Making a new dataset#

If you are contributing a new dataset, please have a look at Writing a CMORizer script for an additional dataset for how to do so. Please always create separate pull requests for CMORizer scripts, even when introducing a new dataset or updating an existing dataset with a new recipe.

If you are updating a CMORizer script to support a different dataset version, please have a look at Support for multiple versions of a dataset for how to handle multiple dataset versions.

Dataset documentation#

The documentation required for a CMORizer script is the following:

For more general information on writing documentation, see Documentation.

Testing#

When contributing a new script, add an entry for the CMORized data to recipes/examples/recipe_check_obs.yml and run the recipe, to make sure the CMOR checks pass without warnings or errors.

To test a pull request for a new CMORizer script:

  1. Download the data following the instructions included in the script and place it in the RAWOBS path specified in your config-user.yml

  2. If available, use the downloading script by running esmvaltool data download --config_file <config-file>  <dataset>

  3. Run the cmorization by running esmvaltool data format <config-file> <dataset>

  4. Copy the resulting data to the OBS (for CMIP5 compliant data) or OBS6 (for CMIP6 compliant data) path specified in your config-user.yml

  5. Run recipes/examples/recipe_check_obs.yml with the new dataset to check that the data can be used

Scientific sanity check#

When contributing a new dataset, we expect that the numbers and units of the dataset look physically meaningful. The scientific reviewer needs to check this.

- - -

Aim of the exercise: From the dataset contribution guide, list the five numbered steps for testing a pull request for a new CMORizer script, in order.

Records shown:
- - -

Se 0.004 15.677 13.004
Se 4.008 15.675 13.003
Hg 2.014 8.987 13.208
Hg 6.009 8.99 13.214
Se 0 1.963 13.301
Se 4.011 1.985 13.29
Y 2.005 13.792 13.984
Y 6.017 13.798 13.975
Y 0.001 6.872 14.051
Y 4.012 6.872 14.104
Y 2.019 0.127 14.151
Y 6.002 0.127 14.153
Se 2.001 4.934 14.946
Se 6.02 4.933 14.946
Hg -0.004 11.728 14.913
Hg 4.015 11.733 14.92
Se 6.017 18.681 14.944
Se 2.004 18.678 14.956
Y 0.001 16.769 15.684
Y 4.01 16.772 15.679
Y 0 3.069 15.892
Y 4.01 3.061 15.883
Y 2.004 9.797 16.092
Y 6.017 9.793 16.097
Se 2.009 1.196 16.83
Se 6.012 1.198 16.83
Se 0.001 7.887 16.82
Se 4.01 7.885 16.832
Hg 2.009 14.837 16.863
Hg 6.012 14.833 16.856
Y 1.992 6.003 17.625
Y 6.03 6.004 17.623
Y 2.005 19.694 17.725
Y 6.015 19.694 17.672
Y 0.001 12.774 17.792
Y 4.01 12.767 17.801
Se 0 4.146 18.485
Se 4.011 4.168 18.474
Hg -0.009 17.579 18.568
Hg 4.018 17.576 18.562
Se 2.001 10.889 18.771
Se 6.019 10.891 18.773
Y 2.013 2.345 19.541
Y 6.005 2.347 19.54
Y 4.011 8.984 19.526
Y -0.002 8.982 19.552
Y 2.006 15.684 19.758
Y 6.015 15.67 19.758
Se 2.009 7.117 20.179
Se 6.01 7.113 20.178
Hg 0.001 0.215 20.544
Hg 4.017 0.261 20.63
Se 0.002 13.719 20.556
Se 4.008 13.716 20.557
Y 0.002 5.301 21.079
Y 4.004 5.273 21.091
Y 0.003 18.633 21.39
Y 4.01 18.628 21.385
Y 1.999 11.83 21.527
Y 6.022 11.832 21.53
Se 4.012 9.944 22.299
Se -0.002 9.946 22.357
Se 2.006 16.829 22.511
Se 6.016 16.831 22.508
Y -0.013 2.049 22.796
Y 3.982 2.221 22.81
Y 6.005 7.942 22.818
Y 2.016 7.951 22.82
Y 0 14.827 23.085
Y 4.011 14.825 23.085
Hg 1.862 4.348 23.214
Hg 6.124 4.34 23.175
Se 2.005 13.166 24.01
Se 6.017 13.167 24.012
Hg 4.005 6.121 24.108

A (02-21) slab (14 Hg, 28 Se and 42 Y atoms), relaxed in r2SCAN+rVV10 with the first 30 atoms held:
84
Lattice="4.0106 0 0 0 43.6387 0 0 0 27.3514" pbc="T T F"
Se 2.005 4.57 11.944
Se 0 26.389 11.944
Hg 0 11.739 11.961
Se 2.005 18.908 11.978
Hg 2.005 33.558 11.961
Se 0 40.727 11.978
Y 0 6.422 12.818
Y 2.005 13.85 12.794
Y 0 20.814 12.843
Y 2.005 28.242 12.818
Y 0 35.669 12.794
Y 2.005 42.634 12.843
Hg 0 1.106 13.676
Se 2.005 8.275 13.692
Se 0 15.756 13.659
Hg 2.005 22.925 13.676
Se 0 30.094 13.692
Se 2.005 37.575 13.659
Y 2.005 3.217 14.508
Y 2.005 17.609 14.533
Y 0 25.036 14.508
Y 0 39.428 14.533
Y 0 10.181 14.558
Y 2.005 32 14.558
Se 0 5.123 15.373
Hg 2.005 12.292 15.39
Se 0 19.461 15.407
Se 2.005 26.942 15.373
Hg 0 34.111 15.39
Se 2.005 41.28 15.407
Y 2.005 2.136 7.923
Y 0 23.975 7.942
Y 0 38.056 7.858
Se 2.005 25.94 8.344
Se 0 4.091 8.356
Se 2.005 40.11 8.399
Hg 2.005 11.383 8.573
Se 0 18.473 8.583
Hg 0 33.197 8.587
Y 2.005 20.23 9.356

- - -

Solution below:
1. Download the data following the instructions included in the script and place it in the RAWOBS path specified in your config-user.yml
2. If available, use the downloading script by running esmvaltool data download --config_file <config-file> <dataset>
3. Run the cmorization by running esmvaltool data format <config-file> <dataset>
4. Copy the resulting data to the OBS (for CMIP5 compliant data) or OBS6 (for CMIP6 compliant data) path specified in your config-user.yml
5. Run recipes/examples/recipe_check_obs.yml with the new dataset to check that the data can be used